[Text under study]
16E.3.2.9 Earth wire - The size of the continuous earth wire shall not be less than 4mm (8SWG) GI.

16E.3.2.10. Lightning arresters

These shall conform to IS: 3070 (Part-1)-1985.

3.2.10.1. Types of lightning arresters

i) Horn gap type arrester. - This type of arrester shall be used for LV/MV lines as specified.

ii) Surge diverter- Single pole units enclosed in GI case for outdoor mounting shall be used for system not exceeding 650V.

iii) Non-linear Resister type lightning arrester

a) This type of arrester shall be used in an effectively earthed system with a nominal line voltage of 11KV/22KV/33/KV.

b) The rated voltage of the lightning arresters suitable for 33KV lines shall be 30KV (RMS) with nominal discharge current rating of 10KA (Station class) in lines.

c) The rated voltage of lightning arresters suitable for 11KV lines shall be 9KV (RMS) with a nominal discharge current rating of 5KA.

d) The system shall be effectively earthed (coefficient of earth not exceeding 80 percent as per IS: 4004-1985) with the neutrals of all the transformers directly earthed.
[/Text under study]
**Try it**
According to the text under study, what type of arrester shall be used for LV/MV lines as specified?
[Data below]
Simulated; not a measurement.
{"formula": "Ni3Sn5Sb", "space_group": "P2/m", "property": "orbital make-up of the electronic states", "method": {"name": "r²SCAN, with Löwdin's projections of the states", "program": "our DFT code", "known_error": "In our tests on 61 crystals, our DFT code and VASP agreed within 0.05 eV on a centre and 1 point on a share nine times in ten, but another choice of orbitals often changes a share by 10 to 60% of itself, and typically moves a centre by 0.1 eV, or by 0.3 for an early metal's d and 0.7 for a metal's p."}, "notes": ["Our DFT code projects the states on free atoms' orbitals, made orthogonal by Löwdin's method, and our own script averages over energy, so counts and shares are approximate.", "A shell's centre is the mean energy of the middle 80% of its filled states, over all its element's atoms, and its marks are the means around their 10% and 90% points. Its count includes its share of the bonds, so a formally empty shell has one too.", "Energies are from the Fermi level, and states are counted down to −12 eV, or −17 for Sn 5s, Sn 5p, Sb 5s and Sb 5p. A shell may have gaps between its marks, so its centre is a mean and needn't be a level. Weight in a distant band can pull a mark far out, and the centre too.", "Densities of states are of both spins, and are converged to about 5%, except beside narrow peaks and in dips. Those at the Fermi level are averaged over about 0.1 eV, so beside a steep edge they take in its tail.", "The rest of the states lies in shells that aren't named, such as most elements' outer s, or in no orbital, as between the atoms. Most metals' empty p shells aren't projected on, so their neighbours' counts and shares take in part of that weight.", "These states are calculated without spin–orbit coupling, which would split Sb 5p and Sn 5p.", "The remaining notes are on the crystal's structure and ground state.", "r²SCAN puts grey tin, the reference for Sn, about 0.1 eV per atom too far below white tin, the metal (against the real difference in Mehl et al., arXiv:2010.07168). So a metal's formation energy can be about 0.1 eV too high for each Sn atom, as our fit to measured intermetallics also finds, with a wide scatter. That changes its energy above the hull only where elemental Sn is a competing phase."], "structure": {"cell": {"a": 6.385, "b": 3.405, "c": 17.2, "beta": 90.9}, "sites": [["Ni", "1a", 0, 0, 0], ["Ni", "1h", 0.5, 0.5, 0.5], ["Ni", "2m", 0.0036, 0, 0.6701], ["Ni", "2n", 0.4934, 0.5, 0.8314], ["Sn", "2m", 0.3491, 0, 0.5942], ["Sn", "2m", 0.3534, 0, 0.9298], ["Sn", "2m", 0.3588, 0, 0.2638], ["Sn", "2n", 0.1461, 0.5, 0.4281], ["Sn", "2n", 0.1487, 0.5, 0.0982], ["Sb", "2n", 0.1358, 0.5, 0.7671]], "relaxed_in": "r²SCAN", "starting_structure": "a calculated one from the Alexandria database"}, "values": {"filled_shells": {"Ni 3d": {"electrons_per_atom": 8.9, "centre_eV": -2.15, "lower_mark_eV": -3.3, "upper_mark_eV": -1.2}, "Sn 5s": {"electrons_per_atom": 1.6, "centre_eV": -7.05, "lower_mark_eV": -9.7, "upper_mark_eV": -2.7}, "Sn 5p": {"electrons_per_atom": 2.5, "centre_eV": -3.12, "lower_mark_eV": -7.9, "upper_mark_eV": -0.6}, "Sb 5s": {"electrons_per_atom": 1.7, "centre_eV": -9.44, "lower_mark_eV": -11.5, "upper_mark_eV": -4.3}, "Sb 5p": {"electrons_per_atom": 3.3, "centre_eV": -3.33, "lower_mark_eV": -7.0, "upper_mark_eV": -0.7}}, "states_at_the_fermi_level_per_eV_per_atom": 0.42, "mean_states_per_eV_per_atom_in_ranges_from_the_fermi_level": {"−1.5 to 0 eV": 0.64, "−0.3 to 0 eV": 0.46, "0 to 0.3 eV": 0.41, "0 to 1.5 eV": 0.39}, "shares_at_the_fermi_level_percent": {"Sn 5p": 53, "Ni 3d": 22, "Sb 5p": 11, "Sn 5s": 7, "Sb 5s": 1, "the rest": 6}, "states_at_the_fermi_level_per_eV_per_atom_of_its_element": {"Ni 3d": 0.27, "Sn 5s": 0.055, "Sn 5p": 0.4, "Sb 5s": 0.045, "Sb 5p": 0.4}}, "ground_state": {"method": "r²SCAN", "program": "our DFT code", "energy_above_hull_meV_per_atom": 77, "magnetic_order": "none"}, "notes_on_the_results": {"notes": ["Within 1.5 eV of the Fermi level the density of states, per eV and atom and averaged over about 0.1 eV, is highest (1.04) at −1.40 eV. Within 1.5 eV of the Fermi level it is lowest (0.32) at +0.60 eV."]}, "run_times": {"this_property": ["Our DFT code, r²SCAN single point with density of states (18 atoms, 180 k-points, 836-point k-mesh for the density of states): 2.3 min on 16 vCPUs (Intel Xeon)."]}}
[/Data below]
**Answer box**
The horn gap type arrester.